Financial Facts: Lower interest rates equal more buying power
The Federal Monetary Board has allowed the interest rate to bank drop to a historic low. With the low rates it simply means more buying power to all of us.
As an example, early last year some good friends and clients of mine purchased a new home. The interest rate they received on their new 30-year mortgage was 5.5 percent on a $400,000 mortgage. Their monthly principal and interest payment was a bit over $2,261. With the new lower interest rates they have decided to refinance the mortgage, as they can now get a 4.5 percent mortgage for their new home. At 4.5 percent, the new payment will be $2,019 a month. That equals a monthly savings of $242.00 – an annual savings of $2,901. That is definitely worth the refinance costs.
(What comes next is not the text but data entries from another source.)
First-principles data

crystal  case  functional  remark  result
BHI₂(a) → BHI(a) + I(a) on the Mo(321) facet  -  r²SCAN+rVV10//rev-vdW-DF2  the same calculation in rev-vdW-DF2 missed its lab check; no saddle, as the path falls straight to the products; further bonds break past the saddle; the top lies below the separated reactants or products  energy of the highest point on the proposed path relative to the adsorbed reactant -0.01 eV; highest energy on the proposed pathway, relative to the vapor-phase reactant -1.59 eV
the reaction Mo((CH3)3CNH2)(NH)* → Mo(NH)* + (CH3)3CNH2* on Mo/N-terminated β-Mo2N(001)  -  RPBE//rev-vdW-DF2  no saddle, and the path may rise further  energy of the highest point on the proposed path relative to the adsorbed reactant 0.79 eV
the reaction Al(CH3CH(CH2)CH3)2(Cp)* → Al(CH3CH(CH2)CH3)2* + (Cp)* on Al-terminated RuAl(100)  -  optB88-vdW//rev-vdW-DF2  the same calculation in rev-vdW-DF2 missed its lab check; no saddle, and the path may rise further  energy of the highest point on the proposed path relative to the adsorbed reactant 0.08 eV; highest energy on the proposed pathway, relative to the vapor-phase reactant -1.85 eV
Al(CH₃)Cl₂(a) → Al(CH₃)Cl(a) + Cl(a) on the Ru(0001) facet  -  RPBE//rev-vdW-DF2  a bond is so stretched that an adsorbate may be little more than its pieces; the path may not begin at the reactant's pose; no saddle, as the path falls straight to the products; the top lies below the separated reactants or products  energy of the highest point on the proposed path relative to the adsorbed reactant -0.02 eV
the reaction ScCp3* → ScCp2* + (Cp)* on Al/Sc-terminated Al3Sc(111)  -  optB88-vdW//rev-vdW-DF2  the same calculation in rev-vdW-DF2 missed its lab check; no saddle, as the path falls straight to the products  energy of the highest point on the proposed path relative to the adsorbed reactant 0.05 eV; highest energy on the proposed pathway, relative to the vapor-phase reactant -1.46 eV
Al(C₂H₅)₂I* ⟶ Al(C₂H₅)₂* + I* at the Al-terminated (110) facet of γ-phase TiAl  -  r²SCAN+rVV10//rev-vdW-DF2  the same calculation in rev-vdW-DF2 missed its lab check; no saddle was found on the path; the slab's lower magnetic state isn't used; a reactant or product has no intact minimum; further bonds break past the saddle  energy of the highest point on the proposed path relative to the adsorbed reactant 0.00 eV; highest energy on the proposed pathway, relative to the vapor-phase reactant -1.63 eV
the reaction Al(C2H5)2Br* → Al(C2H5)Br* + C2H5* on Al-terminated Al3Ta(110)  -  optB88-vdW//rev-vdW-DF2  the same calculation in rev-vdW-DF2 missed its lab check; no saddle was found on the path; the top lies below the separated reactants or products  energy of the highest point on the proposed path relative to the adsorbed reactant 0.03 eV; highest energy on the proposed pathway, relative to the vapor-phase reactant -1.70 eV
fragmentation of adsorbed CH₃NC(CH₂)NCH₃ into CH₃NCNCH₃ and CH₂ adspecies on Si-terminated CoSi₂(111)  -  RPBE//rev-vdW-DF2  no saddle, as the path falls straight to the products  energy of the highest point on the proposed path relative to the adsorbed reactant 0.99 eV
the reaction Si2H6* → SiH3SiH2* + H* on Ni/Si-terminated NiSi(111) precovered with 1.9 acac per nm²  1.54 nm² cell, acac: acetylacetonate  optB88-vdW//rev-vdW-DF2  the same calculation in rev-vdW-DF2 missed its lab check on clean surfaces' barriers; getting through the layer probably has a higher barrier; no saddle, as the path falls straight to the products  energy of the highest point on the proposed path relative to the adsorbed reactant 0.12 eV; proposed-path E_max relative to infinitely separated product adsorbates 1.08 eV; highest energy on the proposed pathway, relative to the vapor-phase reactant -0.46 eV
decomposition of surface-bound IrF₆ to surface-bound IrF₅ and F on Ir(111) with 11.6 coadsorbed Al atoms per nm²  supercell area of 1.03 nm²  rev-vdW-DF2  this method missed its lab check on clean surfaces' barriers; the surface itself rearranges; an adsorbed state may be short-lived; it may split as it lands; the search may have missed a lower arrangement of the layer; no saddle was found on the path; further bonds break past the saddle  energy of the highest point on the proposed path relative to the adsorbed reactant 0.00 eV
bond scission in SiBrCH₃* yielding SiCH₃* + Br* on hexagonal MoSi₂(10-11) terminated by Si atoms  -  r²SCAN+rVV10//rev-vdW-DF2  the same calculation in rev-vdW-DF2 missed its lab check; the surface itself rearranges; no saddle, as the path falls straight to the products; the top lies below the separated reactants or products  energy of the highest point on the proposed path relative to the adsorbed reactant -0.02 eV
reaction Co(tmeda)Cl2* → CoCl2* + tmeda* on Co/Si-terminated CoSi(100)  tmeda: tetramethylethylenediamine  r²SCAN+rVV10//rev-vdW-DF2  the same calculation in rev-vdW-DF2 missed its lab check; the energy of spin polarization is rev-vdW-DF2's; no saddle, and the path may rise further; the slab's lower magnetic state isn't used  energy of the highest point on the proposed path relative to the adsorbed reactant 0.16 eV; highest energy on the proposed pathway, relative to the vapor-phase reactant -3.02 eV
the reaction Ni(dmap)* → Ni* + dmap* on Si-terminated NiSi2(111)  dmap: 1-dimethylamino-2-propoxide  r²SCAN+rVV10//rev-vdW-DF2  the same calculation in rev-vdW-DF2 missed its lab check; no saddle was found on the path  energy of the highest point on the proposed path relative to the adsorbed reactant 0.64 eV
H transfer from adsorbed Si₂H₆ to the surface, leaving adsorbed SiH₃SiH₂, on Si-terminated C54-TiSi₂(111) already bearing 3.7 N(CH₃)₂ per square nanometer  supercell area of 1.36 nm²  optB88-vdW//rev-vdW-DF2  the same calculation in rev-vdW-DF2 missed its lab check on clean surfaces' barriers; an adsorbed state may be short-lived; it may split as it lands; the layer rearranges into a higher form than its reference, and a lower one may exist; the barrier may be far too high, as the top wasn't joined to the reactant; no saddle, as the path falls straight to the products  energy of the highest point on the proposed path relative to the adsorbed reactant 1.08 eV
decomposition of surface-bound O₃ to surface-bound O₂ and O on Rh(111) with 4.0 coadsorbed Cl atoms per nm²  supercell area of 1.01 nm²  rev-vdW-DF2  this method missed its lab check on clean surfaces' barriers; an adsorbed state may be short-lived; it may split as it lands; a stray imaginary mode, so a lower structure may lie near; no saddle was found on the path  energy of the highest point on the proposed path relative to the adsorbed reactant 0.12 eV
the reaction Co(CO)4* → Co(CO)3* + CO* on Al/Co-terminated CoAl(110)  -  optB88-vdW//rev-vdW-DF2  the same calculation in rev-vdW-DF2 missed its lab check; it probably has a faster way to split; no saddle, as the path falls straight to the products  energy of the highest point on the proposed path relative to the adsorbed reactant 0.06 eV; highest energy on the proposed pathway, relative to the vapor-phase reactant -3.71 eV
{"compound": "Si-N cleavage reaction in the SiN_x wet etch by aqueous HF (model cluster Si(NH₂)₂F-NH₂)", "system": "associative attack at 1 molar etchant, with 3 more water molecules included explicitly", "method": "ωB97M-V/SMD//B3LYP-D4", "remark": "this method missed its lab check; the change with temperature is unreliable; ωB97M-V's Si-N barriers are far below those from measured etch rates", "ΔG‡(80 °C, largest rise from reactants or any earlier minimum) [kJ/mol]": 29.4, "log10 of the Eyring rate constant per bond (s⁻¹) at 80 °C and 1 M etchant": 8.5}
{"compound": "Si–Ge bond cleavage in Si(GeH₃)₂(OH)-GeH₃ (a cluster model of SiGe) by F⁻ in aqueous solution", "system": "associative attack at 1 molar etchant, with 3 more water molecules included explicitly", "method": "ωB97M-V/SMD//B3LYP-D4", "remark": "this method missed its lab check; the change with temperature is unreliable; ωB97M-V's barriers for Ge and SiGe are far above those from measured etch rates", "ΔG‡(80 °C, largest rise from reactants or any earlier minimum) [kJ/mol]": 55.5, "log10 of the Eyring rate constant per bond (s⁻¹) at 80 °C and 1 M etchant": 4.7}
{"compound": "the aqueous cleavage of the Sb-O bond of Sb(OH)2-OSb(OH)2 (a cluster model of the native oxide of a III-V compound of Sb) by OH⁻", "system": "3 further explicit waters, etchant at 1 mol/L, associative path", "method": "ωB97M-V/SMD//B3LYP-D4", "remark": "this method missed its lab check; the change with temperature is unreliable", "ΔG‡(80 °C, largest rise from reactants or any earlier minimum) [kJ/mol]": 37.4, "log10 of the Eyring rate constant per bond (s⁻¹) at 80 °C and 1 M etchant": 7.3}
{"compound": "the aqueous cleavage of the Si-F bond of Si(SiH3)3-F (a cluster model of silicon after a halogen's etch) by OH⁻", "system": "no further explicit waters, etchant at 1 mol/L, associative path", "method": "ωB97M-V/SMD//B3LYP-D4", "remark": "this method missed its lab check; the change with temperature is unreliable; with so few waters the separated reactants lie too high, so the etchant seems too reactive", "ΔG‡(80 °C, largest rise from reactants or any earlier minimum) [kJ/mol]": 31.3, "log10 of the Eyring rate constant per bond (s⁻¹) at 80 °C and 1 M etchant": 8.2}
{"compound": "aqueous oxidation of the Ge-Ge bond of GeH2(GeH3)-GeH3 (a cluster model of germanium) by H2O2 with H3O⁺", "system": "microsolvated by 3 additional waters, 1 M etchant with its components preassociated, oxidation in a single step", "method": "ωB97M-V/SMD//B3LYP-D4", "remark": "this method missed its lab check; the change with temperature is unreliable; probably too high, as this functional overestimates saddles with a long O-O bond; ωB97M-V's barriers for Ge and SiGe are far above those from measured etch rates", "ΔG‡(80 °C, largest rise from reactants or any earlier minimum) [kJ/mol]": 157.3, "log10 of the reaction rate per bond in 1/s from the Eyring equation at 80 °C with the preassociated etchant complex at 1 M": -10.4}
{"compound": "aqueous cleavage of the Si-O bond of SiF3-OB(OH)3⁻ (a cluster model of borosilicate glass) by water (helped by H3PO4)", "system": "associative attack at 1 molar etchant, with 3 more water molecules included explicitly", "method": "ωB97M-V/SMD//B3LYP-D4", "remark": "this method missed its lab check; the change with temperature is unreliable", "ΔG‡(80 °C, largest rise from reactants or any earlier minimum) [kJ/mol]": 38.2, "log10 of the Eyring rate constant per bond (s⁻¹) at 80 °C and 1 M etchant": 7.2, "ΔG‡(160 °C, largest rise from reactants or any earlier minimum) [kJ/mol]": 58.1, "log10 of the Eyring rate constant per bond (s⁻¹) at 160 °C and 1 M etchant": 5.9}
{"compound": "aqueous-phase H₂O₂ oxidation of the Si-Si bond in a SiH(GeH₃)₂-SiH₃ cluster representing SiGe", "system": "microsolvated by 3 additional waters, 1 mol/L etchant, concerted oxidation", "method": "ωB97M-V/SMD//B3LYP-D4", "remark": "this method missed its lab check; the change with temperature is unreliable", "ΔG‡(80 °C, largest rise from reactants or any earlier minimum) [kJ/mol]": 145.6, "log10 of the Eyring rate constant per bond (s⁻¹) at 80 °C and 1 M etchant": -8.7}
{"compound": "aqueous cleavage of the Si-O bond of Si(CH3)-O at a corner of the cage Si4O6, whose other corners bear H (a cluster model of a low-k organosilicate) by OH⁻", "system": "associative attack at 1 molar etchant, with 3 more water molecules included explicitly", "method": "ωB97M-V/SMD//B3LYP-D4", "remark": "this method missed its lab check; the change with temperature is unreliable", "ΔG‡(80 °C, largest rise from reactants or any earlier minimum) [kJ/mol]": 62.4, "log10 of the Eyring rate constant per bond (s⁻¹) at 80 °C and 1 M etchant": 3.6}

Also, with the lower interest rates, I am seeing homeowners refinancing to utilize the equity in their homes and to reduce or eliminate car payments, credit card payments and even to make home improvements. As a further example, I am working with a borrower consolidating all of their debt into a new mortgage and eliminating all debt excluding the mortgage. Two things are happening with this refinance: One, all the interest paid is now tax-deductible and at a much lower rate than they are currently paying. And two, the new mortgage, even with all the additional debt, is $700 a month less than all of their past debt payments.
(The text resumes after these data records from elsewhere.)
TaN (P-62m), (10-10) surface, 7.6 Å film
functional: GGA-PBE
avg. NN distance rNN: 2.095 Å
film thickness (nucleus to nucleus): 5.632 Å
closest atom–atom distance: 2.058 Å

(10-10) Mg5In surface (P-62m, hexagonal), d_slab = 14.4 Å
functional: GGA-PBEsol
avg. NN distance rNN: 3.107 Å
film thickness (nucleus to nucleus): 12.71 Å
closest atom–atom distance: 3.086 Å

palladium, (111)-oriented slab, around 13 angstroms thick, outermost palladium swapped out for platinum
functional: GGA-PBEsol
avg. NN distance rNN: 2.734 Å
vertical distance between the top and bottom atoms: 11.24 Å
shortest interatomic distance between a substituted site and the remainder of the film: 2.772 Å

(101) β-tin surface (I41/amd, tetragonal), d_slab = 5.7 Å
functional: GGA-PBE
avg. NN distance rNN: 2.965 Å
film thickness (nucleus to nucleus): 2.905 Å
closest atom–atom distance: 2.965 Å

(11-20) HfMoN2 surface (P-6m2, hexagonal), d_slab = 7.4 Å
functional: GGA-PBEsol
avg. NN distance rNN: 2.092 Å
film thickness (nucleus to nucleus): 6.037 Å
closest atom–atom distance: 2.018 Å

marcasite-type FeSe2 (Pnnm), (100) surface, 9.4 Å film
functional: DFT-LDA
remark: doubtful
avg. NN distance rNN: 2.244 Å
film thickness (nucleus to nucleus): 9.154 Å
closest atom–atom distance: 2.189 Å

gallium(II) sulfide (R-3m, rhombohedral), 2D form, 3L
functional: PBE+D3(BJ)
avg. NN distance rNN: 2.358 Å
vertical distance between the top and bottom atoms: 20.07 Å
average spacing between adjacent layers: 7.709 Å

(111) fluorite-type PtSn2 surface (Fm-3m, cubic), d_slab = 3.7 Å
functional: GGA-PBEsol
avg. NN distance rNN: 2.763 Å
film thickness (nucleus to nucleus): 1.656 Å
closest atom–atom distance: 2.763 Å

Bi2O2Te (I4/mmm), (101) surface, 11.5 Å film
functional: GGA-PBE
avg. NN distance rNN: 2.429 Å
film thickness (nucleus to nucleus): 9.843 Å
closest atom–atom distance: 2.196 Å

(100) gamma-TiCu surface, d_slab = 4.6 Å
functional: GGA-PBEsol
avg. NN distance rNN: 2.545 Å
film thickness (nucleus to nucleus): 2.932 Å
closest atom–atom distance: 2.505 Å

tungsten disilicide, (101)-oriented slab, around 9 angstroms thick, outermost silicon swapped out for arsenic
functional: GGA-PBEsol
avg. NN distance rNN: 2.577 Å
vertical distance between the top and bottom atoms: 7.995 Å
shortest interatomic distance between a substituted site and the remainder of the film: 2.614 Å

(100) PdNiGe surface (P4/nmm, tetragonal), d_slab = 5.5 Å
functional: GGA-PBE
avg. NN distance rNN: 2.411 Å
film thickness (nucleus to nucleus): 3.738 Å
closest atom–atom distance: 2.354 Å

(11-20) MgZn2S3 surface (P3m1, trigonal), d_slab = 7.7 Å
functional: GGA-PBEsol
avg. NN distance rNN: 2.291 Å
film thickness (nucleus to nucleus): 6.307 Å
closest atom–atom distance: 2.245 Å

(100) ordered PtGe0.5Si0.5 surface (Pmn21, orthorhombic), d_slab = 7.2 Å
functional: DFT-LDA
avg. NN distance rNN: 2.387 Å
film thickness (nucleus to nucleus): 5.800 Å
closest atom–atom distance: 2.324 Å

(001) strontium zirconium oxide surface (Pnma, orthorhombic), d_slab = 5.8 Å
functional: GGA-PBEsol
avg. NN distance rNN: 2.082 Å
film thickness (nucleus to nucleus): 4.720 Å
closest atom–atom distance: 1.935 Å

BiSb3S3Te3 (Cm, monoclinic), 2D form, layer count 1
functional: PBE+D3(BJ)
avg. NN distance rNN: 2.840 Å
vertical distance between the top and bottom atoms: 7.203 Å
a-axis lattice constant: 4.081 Å
length of lattice vector b: 7.038 Å

aluminum nitride, (10-10)-oriented slab, around 14 angstroms thick, outermost aluminum swapped out for indium
functional: GGA-PBE
avg. NN distance rNN: 1.906 Å
vertical distance between the top and bottom atoms: 12.11 Å
shortest interatomic distance between a substituted site and the remainder of the film: 2.089 Å

(11-20) NbBSi2 surface (R3m, rhombohedral), d_slab = 7.8 Å
functional: GGA-PBEsol
avg. NN distance rNN: 2.212 Å
film thickness (nucleus to nucleus): 6.920 Å
closest atom–atom distance: 2.060 Å

(010) Sb2STe2 surface (C2/m, monoclinic), d_slab = 4.1 Å
functional: GGA-PBE
avg. NN distance rNN: 2.610 Å
film thickness (nucleus to nucleus): 3.858 Å
closest atom–atom distance: 2.436 Å

titanium(IV) sulfide (P-3m1, trigonal), 2D form, 5L
functional: PBE+D3(BJ)
avg. NN distance rNN: 2.410 Å
vertical distance between the top and bottom atoms: 25.14 Å
average spacing between adjacent layers: 5.567 Å

(100) lithium calcium silicate surface (I-42m, tetragonal), d_slab = 5.0 Å
functional: GGA-PBEsol
avg. NN distance rNN: 1.774 Å
film thickness (nucleus to nucleus): 4.295 Å
closest atom–atom distance: 1.621 Å

PbSnTe2 (C2/m), (010) surface, 6.9 Å film
functional: GGA-PBE
avg. NN distance rNN: 3.140 Å
film thickness (nucleus to nucleus): 4.521 Å
closest atom–atom distance: 3.102 Å

(11-20) Cd2AsCl surface (P3m1, trigonal), d_slab = 8.9 Å
functional: GGA-PBEsol
avg. NN distance rNN: 2.554 Å
film thickness (nucleus to nucleus): 7.783 Å
closest atom–atom distance: 2.505 Å

ordered ZrSSe0.5Te0.5 (Pm, monoclinic), 2D form, layer count 1
functional: PBE+D3(BJ)
avg. NN distance rNN: 2.631 Å
vertical distance between the top and bottom atoms: 3.323 Å
a-axis lattice constant: 3.729 Å
length of lattice vector b: 6.478 Å

(11-20) CoNiSi4 surface (R-3m, rhombohedral), d_slab = 7.6 Å
functional: GGA-PBE
avg. NN distance rNN: 2.321 Å
film thickness (nucleus to nucleus): 5.837 Å
closest atom–atom distance: 2.294 Å

(110) cubic zinc(II) sulfide surface, d_slab = 7.6 Å
functional: GGA-PBEsol
avg. NN distance rNN: 2.265 Å
film thickness (nucleus to nucleus): 6.006 Å
closest atom–atom distance: 2.249 Å

(010) brookite titania surface (Pbca, orthorhombic), d_slab = 9.3 Å
functional: GGA-PBE
avg. NN distance rNN: 1.845 Å
film thickness (nucleus to nucleus): 8.879 Å
closest atom–atom distance: 1.788 Å

ordered In0.5Ga0.5S (P3m1, trigonal), 2D form, 3L
functional: PBE+D3(BJ)
avg. NN distance rNN: 2.443 Å
vertical distance between the top and bottom atoms: 20.73 Å
average spacing between adjacent layers: 7.892 Å

Ni2GeSi (Pmn21), (010) surface, 5.2 Å film
functional: GGA-PBEsol
avg. NN distance rNN: 2.319 Å
film thickness (nucleus to nucleus): 4.451 Å
closest atom–atom distance: 2.265 Å

(110) Mo2Co2Ni surface (I4/mmm, tetragonal), d_slab = 3.7 Å
functional: GGA-PBEsol
avg. NN distance rNN: 2.374 Å
film thickness (nucleus to nucleus): 2.013 Å
closest atom–atom distance: 2.325 Å

(010) barium pernitride surface (C2/c, monoclinic), d_slab = 4.4 Å
functional: GGA-PBEsol
avg. NN distance rNN: 1.704 Å
film thickness (nucleus to nucleus): 2.853 Å
closest atom–atom distance: 1.219 Å

(110) CSi4 surface (C2/m, monoclinic), d_slab = 7.1 Å
functional: GGA-PBE
avg. NN distance rNN: 2.072 Å
film thickness (nucleus to nucleus): 7.438 Å
closest atom–atom distance: 1.338 Å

For potential homebuyers, look at the lower rates as a way to buy a more expensive home. If at 5.5f percent you could afford a mortgage of $400,000, at the lower rates of 4.5 percent you can now afford a mortgage for $450,000 with the same payment. The one percent drop allows you, the buyer, to look at more expensive homes. Now this might sound like I am trying to talk you into a more expensive home, and I am trying to do just that. Look down the road to when you sell the home. If you make a 20 percent downpayment on a $500,000 home and the home appreciates just 4 percent per year over five years, you have a return on your investment of $100,000 of almost $85,000.00.
So take advantage of the low home mortgage rates and either refinance to a lower rate or buy a bigger home. It is a wise decision and will put money in your pocket in the long run. And who more do you want to profit from a wise financial decision than yourself?